The ease with which gamers can now download games- through their smartphone, the Xbox Arcade or the Playstation Store has given indie developers an easy way to reach consumers. The last two years has seen an explosion in the amount and success of indie games in the market, and the success of the following games is testament to this.
A worldwide phenomenon, and the game which truly showed the potential of ‘casual gaming’. Rovio took a very rough concept drawing of an ‘angry bird’ and turned it into a game which has been downloaded over 500 million times and spawned its own franchise.
From a development perspective, it provides a valuable lesson in designing for your platform- it made the most of the iPhone’s touch screen and didn’t try to replicate traditional console controls. Since then it’s taken over numerous platforms, including Android, Windows Phone and even the web.
6 years in gestation, Limbo harks back to the classic 2d side-scrolling platform games of the 80s and 90s, but adds in a realistic physics system which developers back then could barely have dreamt of. The focus throughout development was on getting the mood right, with the minimalistic controls and setting both contributing to the feel that the player character really was stuck in a kind of Limbo.

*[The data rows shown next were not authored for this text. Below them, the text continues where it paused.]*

Hf 9.117 4.755 18.771
O 2.779 8.04 19.012
O 5.507 2.929 19.073
O 0.144 8.689 19.098
Hf 7.316 1.941 19.723
Ba 8.071 8.761 19.747
Hf 3.962 1.769 19.82
Hf 0.238 1.94 19.816
O 2.18 2.982 19.828
Hf 4.184 6.61 19.828
Hf 0.74 6.99 19.83
O 2.204 0.42 20.13
O 8.99 3.188 20.067
O 9.089 0.656 20.35
O 2.313 5.707 20.257
O 9.49 6.005 20.317
O 5.733 0.734 20.392
O 5.717 5.66 20.369
O 0.494 1.825 21.957
O 3.991 1.826 21.954
O 7.493 1.827 21.955
O 0.497 7.078 21.951
O 3.995 7.076 21.953
O 7.497 7.078 21.952
O 7.492 4.549 22.149
O 3.993 9.799 22.148
O 7.496 9.801 22.149
O 0.491 4.55 22.151
O 3.995 4.55 22.15
O 0.494 9.798 22.151
Hf 2.243 0.413 22.439
Hf 5.745 0.414 22.437
Hf 9.245 0.415 22.44
Hf 2.243 5.663 22.435
Hf 5.744 5.665 22.436
Hf 9.241 5.663 22.437
Hf 0.492 3.077 23.541
Hf 3.993 3.077 23.539
Hf 7.491 3.077 23.539
Hf 0.494 8.325 23.538
Hf 3.993 8.327 23.537
Hf 7.495 8.328 23.537
O 2.244 1.781 23.912
O 5.743 1.781 23.909
O 9.245 1.782 23.912
O 2.243 7.032 23.906
O 5.746 7.033 23.907
O 9.244 7.032 23.908
O 2.243 4.223 23.962
O 5.743 4.223 23.964
O 9.24 4.223 23.965
O 2.244 9.473 23.965
O 5.743 9.473 23.961
O 9.243 9.474 23.966

A slab (Ba4Hf24Na4O102Si24), relaxed in r2SCAN:
158
Lattice="10.5 0 0 0 10.5 0 0 0 29" pbc="T T F"
O 3.448 8.718 5.249
O 0.634 7.739 5.404
O 6.03 9.548 5.379
O 8.596 8.468 5.737
O 4.009 0.845 5.845
O 7.993 0.663 6.01
Si 2.166 7.961 5.975
Si 4.506 9.771 5.96
O 9.42 3.087 6.129
O 9.349 5.873 6.22
O 2.666 6.396 6.201
Si 7.485 9.611 6.152
O 3.148 3.468 6.313
Si 9.773 7.464 6.293
O 10.472 0.589 6.395
Si 9.185 1.55 6.688
Si 3.411 1.947 6.908
Si 9.834 4.478 6.934
Si 2.521 4.906 6.909
O 0.948 4.583 7.083
O 1.863 9.152 7.089
Si 1.078 0.036 7.45
O 2.069 1.305 7.566
O 4.611 9.432 7.558
O 7.209 9.273 7.714
O 10.144 7.732 7.87
O 4.399 2.02 8.205
O 8.902 1.745 8.289
O 3.348 5.159 8.266
O 9.188 4.302 8.423
Si 5.838 8.989 8.512
O 0.243 10.16 8.79
O 5.655 7.423 8.901
Si 10.302 8.673 9.202
Si 9.236 2.955 9.341
Si 3.689 1.402 9.614
Si 3.233 5.832 9.729
O 3.212 7.47 9.839
O 3.043 10.322 9.792
O 5.968 9.74 9.942
O 2.571 2.451 10.107
O 0.165 2.991 10.072
O 1.01 8.27 10.176
O 9.047 8.802 10.213
Si 5.755 6.652 10.344
O 8.073 2.704 10.437
O 1.952 5.101 10.413
O 4.656 5.471 10.433
Si 2.537 8.847 10.509
O 4.896 1.57 10.662
O 7.229 6.11 10.653
Si 1.539 3.523 10.801
O 5.457 7.72 11.545
Si 6.03 9.217 11.479
O 9.502 5.269 11.669
Si 9.036 9.25 11.785
Si 7.981 5.471 11.943
Na 0.799 6.626 11.911
Si 7.756 2.708 12.004
Na 1.731 0.931 12.083
O 2.568 9.036 12.078
O 7.477 9.339 12.141
O 9.79 0.126 12.171
Si 5.053 1.262 12.228
O 1.563 3.413 12.368
O 7.129 4.14 12.396
O 5.119 10.13 12.435
O 6.597 1.705 12.539
O 9.668 8.102 12.73
O 9.047 2.461 12.961
O 3.89 1.693 13.183
Na 10.346 4.24 13.425
O 7.784 6.292 13.395
Si 9.709 1.032 13.61
Si 9.148 7.115 13.935
O 0.706 1.246 14.124
O 10.399 6.271 14.397
Ba 3.54 9.63 14.52
O 8.632 0.593 14.672
Ba 2.57 2.894 14.937
O 8.347 7.842 15.141
Ba 6.891 2.532 15.227
Na 7.277 9.715 15.62
O 4.737 0.993 15.824
O 5.623 4.845 15.768
Hf 6.865 6.398 15.768
O 5.567 7.944 15.763
Ba 10.277 8.123 16.84
O 8.533 5.783 17.018
O 8.77 2.837 17.39
O 3.585 3.044 17.397
O 0.928 5.919 17.442
O 8.79 10.187 17.424
O 1.026 10.376 17.353
O 0.827 2.916 17.452
O 6.176 9.953 17.622
O 6.071 2.827 17.656
O 6.228 6.411 17.689
Hf 5.057 8.181 17.742
Hf 4.83 1.115 17.792
Hf 10.008 4.523 17.834
O 3.597 9.533 17.795
Hf 10.017 1.188 17.861
Hf 4.864 4.633 17.861
O 3.704 6.611 17.854
Hf 2.23 2.919 19.003
Hf 2.096 6.225 19.023
O 8.62 8.046 19.031
Hf 2.066 10.039 19.004
Hf 7.48 2.833 19.12
Hf 7.629 6.358 19.14
Hf 7.608 9.89 19.062
O 3.329 1.192 19.177
O 3.376 4.596 19.319
O 8.69 1.184 19.431
O 8.699 4.611 19.377
O 1.331 8.129 19.381
O 6.149 1.131 19.546
O 0.811 1.193 19.538
O 0.819 4.554 19.545
O 6.12 4.612 19.508
O 6.057 8.137 19.546
O 2.035 2.887 21.198
O 7.285 2.877 21.2
O 2.038 6.375 21.193
O 7.287 6.379 21.196
O 2.037 9.879 21.198
O 7.288 9.873 21.199
O 4.76 2.877 21.392
O 10.008 2.882 21.39
O 4.762 6.376 21.389
O 10.011 6.379 21.386
O 4.762 9.876 21.39
O 10.013 9.882 21.392
Hf 0.626 1.132 21.682
Hf 5.876 1.126 21.683
Hf 0.628 4.63 21.68
Hf 5.877 4.628 21.682
Hf 0.629 8.128 21.677
Hf 5.88 8.126 21.683
Hf 3.292 2.878 22.781
Hf 8.542 2.879 22.782
Hf 3.293 6.376 22.778
Hf 8.545 6.377 22.78
Hf 3.293 9.875 22.78
Hf 8.543 9.877 22.781
O 2.001 8.127 23.149
O 1.999 1.134 23.152
O 4.439 1.125 23.205
O 7.249 1.127 23.152
O 9.69 1.13 23.208
O 2 4.634 23.155
O 4.442 4.627 23.206
O 7.251 4.631 23.152
O 9.692 4.629 23.205
O 4.442 8.126 23.206
O 7.252 8.128 23.156
O 9.693 8.127 23.202

A slab (Ba4Hf24Na4O102Si24), relaxed in r2SCAN:
158
Lattice="10.5 0 0 0 10.5 0 0 0 29" pbc="T T F"
O 0.962 0.732 5.505
O 6.463 9.793 5.451
O 8.982 10.395 5.512
O 3.79 0.089 5.733
O 8.366 7.775 5.689
O 9.45 2.54 5.753
O 7.145 3.904 5.832
Si 7.912 9.303 6.03
Si 9.97 1.032 6.112
O 9.337 5.275 6.062
O 4.889 5.607 6.135
O 4.597 8.189 6.179
Si 5.062 9.721 6.289
Si 2.286 0.317 6.369
O 4.737 3.018 6.375
Si 8.681 3.822 6.4
Si 5.747 4.28 6.567
Si 9.066 6.73 6.744
Si 4.341 6.861 7.04
O 0.046 7.358 7.074
O 1.889 9.407 7.08
O 2.49 1.681 7.242
O 2.732 6.909 7.385
Si 3.699 2.698 7.565
Si 1.471 7.931 7.638
O 9.979 0.842 7.728
O 7.829 9.237 7.664
O 5.452 10.163 7.828
O 8.748 3.639 8.02
O 8.011 6.479 8.004
O 3.157 4.156 8.105
O 6.177 4.528 8.118
O 5.326 6.929 8.35
O 0.675 4.201 8.744
Si 6.609 5.971 8.724
Si 6.807 9.943 8.718
O 4.516 2.015 8.784
O 7.686 0.763 9.165
Si 9.356 0.774 9.208
O 1.256 8.135 9.222
Si 9.739 3.684 9.318
Si 2.152 4.098 9.399
O 9.742 2.18 9.925
O 9.952 9.982 9.901
O 6.537 9.062 10.045
O 2.332 2.59 10.075
Na 6.834 2.973 10.174
Si 3.895 2.14 10.267
O 6.7 5.823 10.275
Si 0.833 9.215 10.394
O 9.138 4.607 10.502
O 2.576 5.14 10.562
O 1.951 10.224 10.809
O 4.574 3.5 10.884
O 4.377 0.875 11.107
Si 6.944 8.921 11.639
Si 3.599 4.542 11.748
O 0.44 8.324 11.705
Si 6.275 5.979 11.818
Na 3.776 9.037 11.785
O 8.495 9.004 11.907
O 6.627 1.996 12.138
Si 8.974 4.959 12.115
O 4.718 5.706 12.128
O 6.412 7.511 12.216
Si 5.473 0.984 12.371
O 9.317 6.5 12.43
O 7.329 4.944 12.483
O 6.038 9.945 12.479
Si 9.662 8.096 12.665
O 9.793 3.884 12.944
O 2.976 3.941 13.033
Ba 1.852 1.113 13.147
O 4.502 1.206 13.61
O 3.291 9.295 14.023
O 9.685 8.529 14.166
Ba 5.775 3.489 14.381
Si 9.711 3.515 14.611
O 0.169 2.186 14.848
O 8.213 3.027 14.852
Ba 3.524 6.881 14.921
Ba 8.299 0.417 15.123
Na 8.584 6.524 15.175
O 10.251 4.863 15.315
Hf 4.249 10.462 15.298
O 5.757 5.611 15.628
O 5.447 8.857 15.694
O 2.445 0.778 15.838
O 5.918 1.306 15.821
Hf 0.96 1.793 16.792
Na 0.512 8.549 16.86
O 1.852 3.612 17.008
O 1.779 6.578 16.972
O 10.063 0.218 17.102
O 9.544 6.769 17.154
O 4.418 3.442 17.267
Hf 0.384 5.156 17.317
O 9.873 3.214 17.353
O 4.292 6.985 17.404
Hf 5.537 5.239 17.53
O 4.565 10.46 17.489
Hf 5.699 1.892 17.721
Hf 5.666 8.53 17.67
O 6.861 3.737 17.958
O 7.597 9.082 17.971
O 6.707 6.723 18.258
O 7.5 1.359 18.416
O 2.004 1.545 18.585
O 2.054 8.792 18.592
Hf 8.608 3.218 18.831
Hf 2.959 3.483 18.771
Hf 2.799 6.878 18.759
Hf 8.582 7.098 18.791
Hf 8.953 10.438 18.757
Hf 3.129 10.383 18.938
O 1.697 5.125 19.069
O 9.428 5.167 19.191
O 4.282 5.155 19.266
O 4.467 1.749 19.361
O 9.798 1.664 19.442
O 4.558 8.741 19.379
O 9.762 8.659 19.363
O 3.233 3.412 20.996
O 8.485 3.425 20.975
O 3.235 6.911 20.989
O 8.488 6.922 20.972
O 3.232 10.423 20.989
O 8.485 10.429 20.975
O 0.511 3.423 21.188
O 5.758 3.423 21.178
O 0.513 6.925 21.18
O 5.759 6.921 21.169
O 0.51 10.425 21.185
O 5.756 10.425 21.173
Hf 4.638 1.673 21.475
Hf 9.895 1.675 21.467
Hf 4.641 5.171 21.474
Hf 9.896 5.175 21.463
Hf 4.642 8.671 21.466
Hf 9.897 8.675 21.464
Hf 1.976 3.42 22.58
Hf 7.23 3.425 22.56
Hf 1.978 6.92 22.574
Hf 7.229 6.924 22.555
Hf 1.978 10.421 22.576
Hf 7.226 10.425 22.558
O 8.517 1.678 22.932
O 3.268 5.169 22.948
O 8.518 5.178 22.927
O 3.269 8.666 22.937
O 8.517 8.675 22.925
O 0.826 1.672 23.004
O 3.269 1.665 22.953
O 6.077 1.674 22.994
O 0.825 5.175 23
O 6.078 5.178 22.994
O 0.827 8.672 23.001
O 6.078 8.675 22.988

A slab (Ba4Hf24Na4O102Si24), relaxed in r2SCAN:
158
Lattice="10.5 0 0 0 10.5 0 0 0 29" pbc="T T F"
O 3.967 4.629 5.193
O 3.258 1.998 5.428
O 1.226 3.705 5.484
O 4.621 7.228 5.526
Si 2.859 3.557 5.788
O 6.643 5.344 5.856
Si 5.016 5.669 5.94
O 9.304 4.615 6.236
O 6.356 9.007 6.19
O 3.869 9.921 6.245
O 9.648 1.973 6.256
O 8.404 7.239 6.294
O 8.76 9.915 6.417
Si 10.417 3.417 6.466
Si 4.815 8.59 6.46
Si 8.084 5.656 6.621
Si 3.644 0.997 6.675
Si 7.81 8.662 6.822
Si 8.967 0.831 7.205
O 5.014 1.647 7.263
O 2.965 3.715 7.399
O 4.716 5.544 7.518
O 2.458 1.23 7.817
O 7.546 1.38 7.763
O 0.539 3.223 7.985
O 4.599 8.04 7.989
O 8.011 5.58 8.249
O 2.336 6.853 8.173
Si 6.07 1.26 8.41
Si 2.073 2.758 8.351
Si 3.93 6.607 8.415
O 9.85 0.458 8.499
O 7.625 8.585 8.455
O 5.637 10.237 8.779
O 10.43 6.488 8.973
O 0.984 8.976 9.065
Na 6.06 4.657 9.162
Si 1.242 7.395 9.258
Si 9.067 5.781 9.507
O 6.002 2.34 9.618
Si 6.696 9.307 9.603
Si 0.13 10.224 9.719
O 2.631 3.123 9.816
O 4.213 6.032 9.886
O 9.256 4.357 10.303
O 1.168 0.77 10.421
O 7.427 10.416 10.47
O 5.89 8.279 10.57
O 8.149 6.397 10.714
O 1.904 7.021 10.714
O 9.648 9.825 10.916
Si 3.252 6.249 11.188
Si 6.148 2.622 11.251
O 6.74 4.165 11.282
Si 3.001 3.218 11.402
Si 8.216 4.903 11.537
Si 8.466 0.391 11.695
O 4.545 2.732 11.686
O 2.941 4.817 11.846
Si 0.83 1.175 11.994
O 7.175 1.679 12.029
O 9.7 1.512 12.094
Si 5.268 8.333 12.063
O 1.785 2.525 12.196
O 4.116 7.171 12.196
O 4.6 9.766 12.389
O 8.71 4.965 13.003
O 1.225 0.114 13.111
O 8.199 9.996 13.06
O 6.384 8.065 13.23
Si 4.478 10.303 13.954
Si 7.16 9.267 14.066
O 3.722 1.187 14.19
Na 10.225 3.857 14.157
O 6.038 10.408 14.466
Ba 3.087 6.443 14.809
O 5.125 5.267 14.904
O 3.635 9.263 14.856
Hf 1.928 0.27 15.031
Ba 7.405 5.992 15.12
O 0.748 1.98 15.166
Ba 8.913 0.932 15.332
O 7.851 8.82 15.422
Ba 5.139 2.956 15.559
O 8.285 3.575 15.704
O 0.919 9.249 15.655
O 1.083 4.705 15.853
Hf 1.077 2.819 16.971
O 2.046 0.84 17.071
O 2.163 7.161 17.116
Na 4.679 9.132 17.065
O 3.08 3.355 17.155
O 9.766 7.336 17.316
O 6.773 1.99 17.355
Hf 0.631 5.851 17.382
O 6.383 7.605 17.4
O 9.594 9.909 17.547
O 9.795 1.877 17.573
Hf 8.259 3.413 17.642
Hf 0.917 8.963 17.665
Hf 8.137 8.514 17.79
O 10.117 4.247 17.988
O 7.298 5.01 18.31
O 2.824 9.156 18.368
O 4.673 0.3 18.54
O 4.394 5.567 18.71
Hf 2.73 0.616 19.049
Hf 3.243 3.933 18.991
O 1.8 5.33 18.957
O 7.663 10.243 19.006
Hf 6.248 1.242 19.112
Hf 6.18 6.507 19.077
Hf 2.917 7.162 19.095
Hf 9.505 0.728 19.164
O 1.684 2.508 19.268
O 0.835 10.411 19.329
O 1.016 7.753 19.531
O 8.158 2.381 19.613
Na 9.197 5.527 19.583
O 7.976 7.582 19.552
O 4.699 2.67 19.656
O 4.729 7.884 19.69
O 9.885 1.273 21.248
O 9.888 6.522 21.249
O 2.89 1.273 21.253
O 6.387 1.275 21.251
O 2.889 6.523 21.251
O 6.383 6.524 21.253
O 2.891 3.8 21.444
O 6.384 3.801 21.445
O 9.889 3.798 21.444
O 2.89 9.05 21.445
O 6.386 9.052 21.443
O 9.887 9.05 21.444
Hf 1.14 2.684 21.732
Hf 4.637 2.683 21.736
Hf 8.136 2.685 21.733
Hf 1.138 7.936 21.73
Hf 4.638 7.933 21.734
Hf 8.137 7.936 21.733
Hf 2.89 0.019 22.836
Hf 6.388 0.021 22.835
Hf 9.889 0.023 22.833
Hf 2.889 5.27 22.835
Hf 6.387 5.269 22.837
Hf 9.889 5.27 22.832
O 1.134 1.316 23.205
O 4.641 1.314 23.211
O 8.14 1.314 23.208
O 1.135 6.564 23.202
O 4.638 6.563 23.209
O 8.139 6.561 23.203
O 1.141 4.122 23.259
O 4.636 4.12 23.266
O 8.137 4.12 23.259
O 1.14 9.374 23.257
O 4.639 9.371 23.262
O 8.137 9.372 23.259

A slab (Ba4Hf24Na4O102Si24), relaxed in r2SCAN:
158
Lattice="10.5 0 0 0 10.5 0 0 0 29" pbc="T T F"
O 2.502 4.258 5.152
O 5.231 5.897 5.374
O 10.445 3.09 5.57
Si 3.899 4.96 5.801
O 7.493 2.953 5.995
O 7.966 6.501 6.03
O 4.702 3.563 6.129
Si 1.437 3.488 6.165
Si 9.06 3.06 6.51
Si 6.396 6.218 6.518
O 0.376 6.528 6.543
O 2.119 2.193 6.829
O 3.147 6.063 6.774
Si 6.14 3.351 6.878
Si 9.309 6.097 6.913
O 9.16 4.525 7.155
O 5.918 7.503 7.373
O 9.197 1.808 7.544
O 1.319 4.409 7.524
O 6.425 4.864 7.455
Si 1.668 5.991 7.464
O 5.834 2.175 7.947
O 5.696 10.062 8.112
O 3.481 0.656 8.193
Si 2.323 1.757 8.381
O 9.209 6.753 8.361
Si 6.169 8.598 8.533
Si 5.029 0.92 8.612
O 7.749 8.847 8.724
O 0.892 1.212 8.903
O 1.892 6.64 8.944
Si 9.854 1.72 9.026
Na 5.295 5.609 9.371
O 2.934 2.795 9.457
O 9.939 3.259 9.549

Initially funded by its Danish creators and grants from their government, Limbo’s release on the Xbox Live Arcade in 2010 was heavily marketed as part of Microsoft’s ‘Summer of Arcade’ campaign and its success shows the potential such platforms offer to smaller developers.
The most mysterious game on this list, Journey lures gamers in, not with a deluge of information, but a drought. With no words- either written or spoken present in the game, gamers are occasionally drip fed information through cut scenes, but more often than not are left to figure out the game’s delights alone.
What could have been seen as a gimmick to keep costs down, instead becomes the central draw of Journey. Reviewers praised the emotional pull of the tale and compared it- both in feel and length to a artistic film.
World Of Goo
Despite being the oldest game on this list, clocking in at an ancient (in gaming terms) 4 years old, the merest mention of World of Goo has the ability to rouse even the most jaded of gamers. Developed on a shoestring budget raised from the developers’ savings , World of Goo blends a physics based puzzler with a charmingly off-beat plot, told through cut-scenes and ‘painted’ signs.
When talking about indie games, there is one that is impossible to leave out. Minecraft and its protracted development/testing phase, showed a different way of releasing games and that deep-down gamers still craved depth and the ability to build things.
Although not the most visually attractive of games- it was the sheer scale that made Minecraft addictive. No one cared that the game was blocky and jagged- we were all too busy trying to recreate the Death Star/the Pyramids/ Medieval Castles.
Where’s next for indie developers? Journey and Limbo have shown us what is possible when under the radar games receive some hype, but how else can new games market themselves? What have you been building?